Despite Debut not being Björk's personal favorite work, where she said that she feels that it wasn't "her best work," for me, this album is just the greatest. Sure, she's right about that - Debut is not her best work, and it may not be my favorite album from her, but what makes this album so perfect is the timing. Björk moved to London at the right time when the London scene was thriving and brimming over with creativity, where many international musical influences were coming into play and being explored. And this was a ripe time for Björk's creativity as well, where no longer a part of a band, but now being her own artist, lyricist, and musician, she was the most open to new ideas, new influences, and new collaborators, all which would greatly influence the album that Debut became.

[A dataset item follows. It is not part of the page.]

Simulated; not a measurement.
{"reaction": "In(SH)3 → In(SH)2 + SH", "what": "Loss of SH from tris(sulfanyl)indium as a radical, in the gas", "ligands": {"SH": "sulfanyl"}, "about": "Each species is calculated as one uncharged molecule in vacuum, in its lowest form found, whatever its form in a real solid, liquid or vapour. Molecules are chosen to fill series, and some have never been made.", "series": ["Loss of SH from M(SH)3 as a radical, in the gas", "Loss of X from InX3 as a radical, in the gas", "Loss of SH from In(SH)Z2 as a radical, in the gas"], "method": {"program": "The DFT code, in Gaussian basis sets, with all electrons and scalar relativity (X2C).", "structures": "Shapes, conformers and spins were searched with the learned potential OrbMol-v2. The lowest few of each spin were then relaxed in PBE0-D3(BJ), which also gave the harmonic vibrations. That used x2c-TZVPPall on C and H, and the energies' basis on other atoms.", "energies": "Single points on those structures, each with a search for lower electronic states, in x2c-TZVPPall (quadruple zeta from K on) with added diffuse functions, and with no counterpoise correction. Open shells are unrestricted, and so is a singlet where that lowers it. Each species has the spin that is lowest in ωB97M-V, which is the main method. ωB97M(2) is a double hybrid.", "CCSD(T)": "On restricted Hartree–Fock orbitals, in x2c-TZVPPall, plus MP2's change on going to x2c-QZVPPall with added diffuse functions. Hf to Hg instead have cc-pwCVTZ-PP and cc-pwCVQZ-PP, with core potentials. The valence is correlated, with any shells just under it, and the rest is frozen. It isn't extrapolated to a complete basis.", "thermal_terms": "An ideal gas at 1 bar, of rigid rotors with PBE0-D3(BJ)'s unscaled harmonic vibrations. The entropy of modes under about 100 cm⁻¹ is damped by Grimme's formula. Only one conformer counts, so entropies and free energies of floppy molecules are rough. All the methods share these terms, and the spin–orbit shift.", "charges_and_bond_orders": "Intrinsic charges and spin populations come from the DFT code's own form of intrinsic atomic orbitals, and bond orders are Wiberg–Mayer indices in similar orbitals.", "spin_orbit_coupling": "Its shift is that of self-consistent two-component PBE0, in a triple-zeta basis with spin–orbit core potentials on heavy atoms. A light degenerate radical has its first-order lowering instead, and a free F, Cl or Br atom has its hydride's shift plus that lowering (an atom's from the DFT code's built-in PBE atom)."}, "check_against_measurements": "This reaction counts as unchecked, as the check had too few cases like it. On 36 measured main-group bond enthalpies (nearly all to H, halogens or alkyls, and none of them to Ga or In), ωB97M-V is off by a mean of 10 kJ/mol (3.1%), and passes the marks that were set beforehand.", "check_of_the_search": "Of 139 random reactions that were searched again, with 2.5 times the effort and other random starts, 0 of 263 species and 2 of 32 saddles came out over 4 kJ/mol lower. The largest fall in a barrier was 41 kJ/mol (13%). The reaction enthalpies moved by a mean of 0.1 kJ/mol (0.04%). That leaves out 1 whose repeat hadn't ended.", "products_less_reactants": {"enthalpy_at_298_K_kJ_per_mol": {"ωB97M-V": 303.3, "PBE0-D3(BJ)": 295.2, "r²SCAN-D4": 289.0, "ωB97M(2)": 304.5, "CCSD(T)": 297.5}, "agreement": "The 5 values agree on its sign. They span 16 kJ/mol, or 5% of ωB97M-V's.", "its_parts_kJ_per_mol": {"ωB97M-V electronic energy": 311.8, "spin–orbit shift": -2.1, "PBE0-D3(BJ) zero-point energy": -9.5, "heating to 298 K": 3.1}, "PBE0-D3(BJ)_entropy_at_298_K_J_per_mol_K": 156, "ωB97M-V_Gibbs_energy_at_1_bar_kJ_per_mol": {"298 K": 257, "500 K": 224, "700 K": 192}, "D3(BJ)_dispersion's_part_of_PBE0's_value_kJ_per_mol": 6.7}, "the_broken_bond_in_PBE0-D3(BJ)": {"ligand": "SH", "distances_Å": {"In–S": 2.378}, "bond_order": 1.01, "relaxed_force_constant_N_per_m": 188, "ligand's_intrinsic_charge_e": -0.24, "ligand's_Bader_charge_e": -0.43, "electronic_energy_to_part_the_unrelaxed_fragments_kJ_per_mol": 309, "their_relaxation_afterwards_kJ_per_mol": {"the rest": -6, "the ligand": 0}}, "ceilings_on_the_rate": {"method": "A rough ceiling, as no path was searched: the equilibrium constant, times the rate at which the two products would rejoin if every collision of hard spheres 5 Å across did so, and at most kT/h. A barrier to rejoining, a change of spin or the need to line up makes the real rate lower, perhaps by powers of ten. It's the forward rate alone, in the high-pressure limit, so a small molecule at a reactor's pressure can be far slower, and a surface far faster. The rates aren't checked against measurements, and an error of 10 kJ/mol changes one 8-fold at 300 °C. The methods share their entropies, whose error can be tenfold too, and isn't in the spread.", "200 °C": {"log10_of_the_rate_per_s": {"ωB97M-V": -15.4, "PBE0-D3(BJ)": -14.5, "r²SCAN-D4": -13.8, "ωB97M(2)": -15.5, "CCSD(T)": -14.7}, "spread_across_methods_in_powers_of_ten": 1.7, "in_ωB97M-V": {"set_by": "the products' parting", "ΔH_kJ_per_mol": 303, "log10_of_the_prefactor_of_exp(−ΔH/RT)_per_s": 18.1}}, "300 °C": {"log10_of_the_rate_per_s": {"ωB97M-V": -9.5, "PBE0-D3(BJ)": -8.8, "r²SCAN-D4": -8.2, "ωB97M(2)": -9.6, "CCSD(T)": -9.0}, "spread_across_methods_in_powers_of_ten": 1.4, "in_ωB97M-V": {"set_by": "the products' parting", "ΔH_kJ_per_mol": 302, "log10_of_the_prefactor_of_exp(−ΔH/RT)_per_s": 18.0}}, "400 °C": {"log10_of_the_rate_per_s": {"ωB97M-V": -5.4, "PBE0-D3(BJ)": -4.8, "r²SCAN-D4": -4.3, "ωB97M(2)": -5.5, "CCSD(T)": -5.0}, "spread_across_methods_in_powers_of_ten": 1.2, "in_ωB97M-V": {"set_by": "the products' parting", "ΔH_kJ_per_mol": 301, "log10_of_the_prefactor_of_exp(−ΔH/RT)_per_s": 17.9}}}, "species": [{"species": "In(SH)3", "name": "tris(sulfanyl)indium", "formula": "H3InS3", "spin": "singlet", "starts_relaxed": {"by the learned potential": 36, "by DFT, until clearly higher": 4}, "in_PBE0-D3(BJ)": {"bonds_to_the_centre": [{"ligand": "SH", "count": 3, "distances_Å": {"In–S": 2.378}, "bond_order": 1.01, "relaxed_force_constant_N_per_m": 188, "ligand's_intrinsic_charge_e": -0.24}], "angles_degrees": {"S–In–S": [120]}, "centre's_charge_e": {"intrinsic": 0.73, "Bader": 1.28}, "dipole_moment_D": 0.01, "highest_filled_level_eV": -7.64, "orbital_gap_eV": 5.81, "zero_point_energy_kJ_per_mol": 72.1, "entropy_at_298_K_J_per_mol_K": 375, "strongest_harmonic_infrared_bands_[cm⁻¹,km/mol]": [[158, 30], [369, 94], [687, 9], [2707, 9]], "atoms_Å": "In 0.000 0.000 0.000; S 2.117 -0.547 -0.934; H 2.299 0.684 -1.439; S -0.880 2.194 -0.254; H -1.999 1.906 0.431; S -1.234 -1.643 1.196; H -0.298 -2.588 1.012"}}, {"species": "In(SH)2", "name": "bis(sulfanyl)indium", "formula": "H2InS2", "spin": "doublet", "⟨S²⟩_in_ωB97M-V": 0.756, "starts_relaxed": {"by the learned potential": 32, "by DFT, until clearly higher": 4}, "in_PBE0-D3(BJ)": {"bonds_to_the_centre": [{"ligand": "SH", "count": 2, "distances_Å": {"In–S": 2.428}, "bond_order": 1.05, "relaxed_force_constant_N_per_m": 149, "ligand's_intrinsic_charge_e": -0.24}], "angles_degrees": {"S–In–S": [115]}, "centre's_charge_e": {"intrinsic": 0.48, "Bader": 0.86}, "centre's_intrinsic_spin_population": 0.65, "dipole_moment_D": 2.73, "highest_filled_level_eV": -6.23, "orbital_gap_eV": 2.52, "zero_point_energy_kJ_per_mol": 46.4, "entropy_at_298_K_J_per_mol_K": 336, "strongest_harmonic_infrared_bands_[cm⁻¹,km/mol]": [[204, 16], [297, 10], [333, 57], [611, 17], [2712, 9]], "atoms_Å": "In 0.000 0.000 0.000; S -0.266 -0.886 -2.245; H 0.884 -0.344 -2.678; S -1.787 -0.573 1.541; H -1.222 0.084 2.566"}}, {"species": "SH", "name": "sulfanyl radical", "formula": "HS", "smiles": "[SH]", "spin": "doublet", "⟨S²⟩_in_ωB97M-V": 0.753}], "run_times": ["search over shapes, conformers and spins, with the learned potential OrbMol-v2, 3 runs (2 to 7 atoms): 11 to 59 s each on 4 vCPUs (AMD EPYC).", "PBE0-D3(BJ) relaxations and vibrations, in the DFT code, 3 runs (2 to 7 atoms): 5 to 331 s each on 4 vCPUs (AMD EPYC).", "single points in four functionals, with PBE0's charges and bond orders, in the DFT code, 3 runs (2 to 7 atoms): 8 to 59 s each on 4 vCPUs (AMD EPYC).", "PBE0 single points without and with spin–orbit coupling, in the DFT code, 3 runs (2 to 7 atoms): 4 to 29 s each on 4 vCPUs (AMD EPYC).", "CCSD(T) in a triple-zeta basis, and MP2 in a quadruple-zeta one, in the DFT code, 2 runs (5 to 7 atoms): 31 to 45 s each on 8 vCPUs (AMD EPYC).", "CCSD(T) in a triple-zeta basis, and MP2 in a quadruple-zeta one, in the DFT code (2 atoms): 4 s on 4 vCPUs (AMD EPYC).", "PBE0-D3(BJ) single points of the two unrelaxed fragments, in the DFT code (5 atoms): 5 s on 4 vCPUs (AMD EPYC)."]}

Today, Debut still captures the innocence and wide-eyed curiosity of that culture that has long been gone, but still flourishes here, as charming, original, and energetic as ever. Debut also preserves the spirit of the MTV generation, specifically on this CD and these DVDs from this album era (but was released later, in 2001):
MTV Unplugged & Live
This DVD is divided into two parts: MTV Unplugged (1994) and MTV Live (1998). MTV Unplugged is that session that the CD above is from while the MTV Live is taken mostly from later sessions from later albums. The quality of this DVD feels and looks dated, but the performances aren't. Watching this now, it's almost hard to believe that Björk was once an MTV darling, and even harder to believe that MTV welcomed an artist like her with such open arms on national television. The concert could've been livelier, but as it is here, there's something enchanting about how straightforward and simple these performances were. It wasn't about gimmicks, only about the music.
Part concert film, part documentary, Vessel focuses on not only the MTV Unplugged sessions in-studio, but also on Björk. In her own words, we learn about her journey as an immigrant, what the album means to her, how she got on with her collaborators, the process of producing the album, everyone's musical influences and cultural backgrounds, and how Björk was (at the time) transitioning from the small-town feel of Reykjavik to living in a bustling, busy city like London, and juggling two languages, Icelandic and English, back and forth. This may sound boring in words, but on this DVD, Björk is just a ray of sunshine. She's literally jumping and bouncing and grinning with so many emotions as she tells us her story in her adorable soft-spoken broken English and dominant Icelandic accent. Her anecdotes are amusing, where she comes off as so child-like, dorky, and awkward. Very cute! She really is delightful and fun on this DVD, and the live performances feel very much in the moment, capturing all that excitement of what was a magical time for not only Björk, but for music. Not to mention, this is perhaps the first time that Björk's concert footage has ever looked so clear, bright, colorful, and on-point from start to finish! It's just rich with perfection!
I suppose the same could be said about Debut too. It's rich, it's perfect. It's simply golden.